Accessing voluntary carbon markets

The global market for carbon credits, also known as carbon offsets, is gaining momentum as companies voluntarily target stricter climate goals and recognise the role and value of carbon credits within a comprehensive climate strategy. The topic is increasingly important in climate engagement, and management teams are expected to outline the scale, scope and strategy of their goals and the use of tools such as carbon credits. Accessing the market for voluntary carbon credits requires careful consideration for corporate buyers. Foremost ensuring that that credits have integrity and are of a high quality. The market remains heavily fragmented with a wide range of prices affected by idiosyncratic factors such as the specific registry’s standards, the vintage and the size of the transaction itself, the geography and the category of the projects, as well as the additionality of co-benefits. Most credits are traded over the counter (OTC), resulting in limited liquidity and price transparency.

There is a need for improved pricing data and qualitative research and analytical tools to ascertain a fair value for the many different types of projects on offer – an assessment that brings price transparency without stripping the individuality of projects. There are several initiatives underway the Taskforce on Scaling Voluntary Carbon Markets (TSVCM) is looking at how the market can be improved and expanded in order to achieve the greater scale required. There is also the Integrity Council for the Voluntary Carbon Market (ICVCM) an independent governance body for the voluntary carbon market, to ensure the market accelerates and builds trust. These initiatives and recent surge in interest have prompted greater efforts to accelerate adoption, with strong governance and infrastructure to support the rapid growth of VCM.

Recently, tightening supply has driven up prices for many types of credits. With increased corporate commitments to Net Zero we expect retirements to increase and good quality supply to remain constrained resulting in the ratio of surplus to annual retirements to decrease over coming years. Near-term supply will come from nature-based solutions (NBSs), comprising forest restoration and avoided deforestation, while medium- and long-term supply will be needed from negative emissions technologies (including carbon capture & storage (CCS), and bioenergy with CCS), and greater renewable energy in least developed countries. One should follow the recommended mitigation hierarchy of avoid, reduce and offset but companies can introduce offsets immediately as part of an ongoing pathway to decarbonisation.
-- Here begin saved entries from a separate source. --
2H-molybdenum diselenide; r2SCAN+rVV10; E_form: -0.75 eV atom⁻¹; vs experiment: formation enthalpy = -234.4 kJ/mol (298 K, fluorine combustion calorimetry)
Ti3GeO8 [P-4m2]; r2SCAN+U; crystal density: 4.23 g/cm³; energy relative to competing phases: 32 meV/atom
CaO₃Po [R3̄, #148], elements: metals; PBE0; formation energy E_f of the most favorable swap defect between two different elements: 0.15 eV
Hf2N2Po [C2/c]; HSEsol; E_form: -1.52 eV atom⁻¹
PtRu₃ [R3̄m, #166]; r2SCAN meta-GGA; E_form: 0.01 eV atom⁻¹
Al6HfTcSi16O42(O2)3 [P1]; r2SCAN+rVV10; volume: 12.2 Å^3/atom
Al₂HfSi [I4̄m2, #119]; r2SCAN meta-GGA; crystal density: 6.75 g/cm³; cohesive energy per atom: 4.93 eV atom⁻¹; total DOS at the Fermi energy: 0.229 per eV per atom
As₂O₇W [C2, #5], neutral O vacancy defect; r2SCAN+U; net moment change per monovacancy (ΔM_vac): 0.00 μ_B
MACE-MPA-0 (machine-learned potential) run on ScCo5 (P6/mmm) finished: volume = 13 Å³/atom
MS-PBEl run on OsMnCsO6 (P-31m) finished: density of states within about 0.4 eV of the Fermi level = 0.378 states/eV per atom, spin polarisation near the Fermi level = 27.80 %, largest spin moment on one atom = 2.056 μB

Computed values

We ran DFT (PBEsol) on adsorbed atomic Cl on the (0001) surface of Ru (ruthenium metal) in #194 (Cl adsorbed in an hcp hollow at the close-packed B-type step ({111}-like microfacet) and coordinated to 1 edge and 2 terrace Ru, one adsorbate per 8.1 Å of step, unreconstructed stepped (01-19) surface, alternating A- and B-type steps, average terrace width 10.5 Å) (remark: not checked against measurements; on a coarse k-mesh; may be a saddle) and found that its E − E(most stable step site) is 0.35 eV. When adsorbed atomic Se on the (111) surface of Cu (copper) in #225 (unreconstructed, with the A step (close-packed, with a square microfacet), on the vicinal (557) surface with terraces 12.4 Å wide, one Se per 7.6 Å of step, with Se at the step, bonded to 1 Cu of the step's foot, 2 Cu of the terrace and 1 Cu of the step's edge) is calculated with DFT (PBEsol) (remark: not checked against measurements; on a coarse k-mesh; may be a saddle), the E − E(most stable step site) is 0.47 eV. When adsorbed atomic O on the (111) surface of Rh (metallic rhodium) in #225 (O in an hcp hollow at the {100}-microfaceted (A) step of unreconstructed (557), coordinated to 2 terrace Rh and 1 Rh at the base of the step, terrace width 13.1 Å, O spacing 8.0 Å along the step) is calculated with DFT (PBEsol) (remark: not checked against measurements; on a coarse k-mesh; may be a saddle), the E − E(most stable step site) is 0.50 eV. When adsorbed atomic F on the (110) surface of Mo (molybdenum) in #229 (unreconstructed vicinal (5 4 -1) surface, steps along [1-11], terrace width 11.5 Å, one F per 8.1 Å of step length, F at a step site coordinated to 2 terrace and 1 step-foot Mo atoms) is calculated with DFT (PBEsol) (remark: not checked against measurements; on a coarse k-mesh; may be a saddle), the E − E(most stable step site) is 0.92 eV. We ran DFT (PBEsol) on adsorbed atomic S on the (111) surface of Ag (elemental silver) in #225 (unreconstructed (332) vicinal face with 13.2 Å terraces, close-packed B ledges (triangular microfacets) decorated with one sulfur atom per 8.6 Å, each attached to 2 Ag of the ledge's top edge) (remark: not checked against measurements; on a coarse k-mesh; may be a saddle) and found that its E − E(most stable step site) is 0.74 eV. We ran DFT (PBEsol) on adsorbed atomic H on the (111) surface of Pt (platinum) in #225 (unreconstructed (332) vicinal face with 12.8 Å terraces, close-packed B ledges (triangular microfacets) decorated with one hydrogen atom per 8.3 Å, each attached to 1 Pt of the ledge's top edge) (remark: not checked against measurements; on a coarse k-mesh; may be a saddle) and found that its E − E(most stable step site) is 0.12 eV.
Calculated properties

| compound | space group | method | ΔE_f [eV/atom] | expt. |
|---|---|---|---|---|
| Mn3K2O7 | P-1, no. 2 | r²SCAN | -2.05 | - |
| bcc Fe | - | r²SCAN | 0.00 | - |
| stannite Cu2CdSiTe4 | I-42m | r2SCAN+rVV10 | -0.20 | - |
| IrCaSi2 | Cmcm, no. 63 | r²SCAN | -0.80 | - |
| Ir2ScB2 | I4/mmm, no. 139 | r²SCAN | -0.77 | - |
| Co13Fe2 | I4/mmm, no. 139 | r²SCAN | -0.06 | - |
| Ni2N | P4/mmm, no. 123 | r²SCAN | 0.09 | - |
| TiNb3S6 | P6322 | r2SCAN+rVV10 | -1.49 | - |
| ZnGdGe | P63/mmc, no. 194 | r²SCAN | -0.74 | - |
| Fe2Er3Si3 | Cmcm, no. 63 | r²SCAN | -0.66 | - |
| ZnAg2SiTe4 | I-4, no. 82 | r2SCAN+rVV10 | -0.19 | - |
| CsBrO4 | I41/amd | r2SCAN+rVV10 | -0.49 | - |
| PdTe5 | P2/m | r²SCAN | -0.13 | - |
| BaS3 | P-421m, no. 113 | r2SCAN+rVV10 | -1.32 | - |
| Cu2Sc4O | I4/mmm, no. 139 | r²SCAN | -0.99 | - |
| HfMoSb4 | Cm | r2SCANh | -0.27 | - |
| ordered Sb2Te1.5Se1.5 | Cm, no. 8 | r²SCAN | -0.21 | - |
| SnPb3Te4 | P4/mmm, no. 123 | r2SCAN+rVV10 | -0.43 | - |
| Mn4O9P2 | P21/c, no. 14 | r2SCAN+U | -2.37 | - |
| CdSbAs | C2, no. 5 | r2SCAN+rVV10 | -0.07 | - |
| As2O3 | P21 | r2SCAN+rVV10 | -1.29 | As2O3 (phase not stated): formation enthalpy = -657.41 kJ/mol, or -1.3627 eV/atom |
| Y3TcO7 | Amm2 | r²SCAN | -3.19 | - |
| RhLi | P-6m2, no. 187 | GGA-PBEsol | -0.13 | - |
| YCs3F6 | I4/mmm, no. 139 | r²SCAN | -3.49 | - |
(Y, P) co-doped rutile TiO2 with 1 Y and 1 P on Ti sites in 8 formula units, most stable ordering identified (P1), optimized at zero stress, undistorted rutile axes labeled so that a ≤ b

Carbon offsetting is not a solution to climate change – there is no single path to Net Zero and the journey will be different across industries. That said, most companies could accelerate their pathway by utilising high-quality offsets. The market value of voluntary carbon credits doubled to over $1bn. It is estimated that the market will have to expand substantially – 15-fold by 2030 and 100-fold by 2050 to meet forecast demand. Offsetting is a strategic tool for companies committed to a long-term decarbonisation strategy but comes with careful consideration.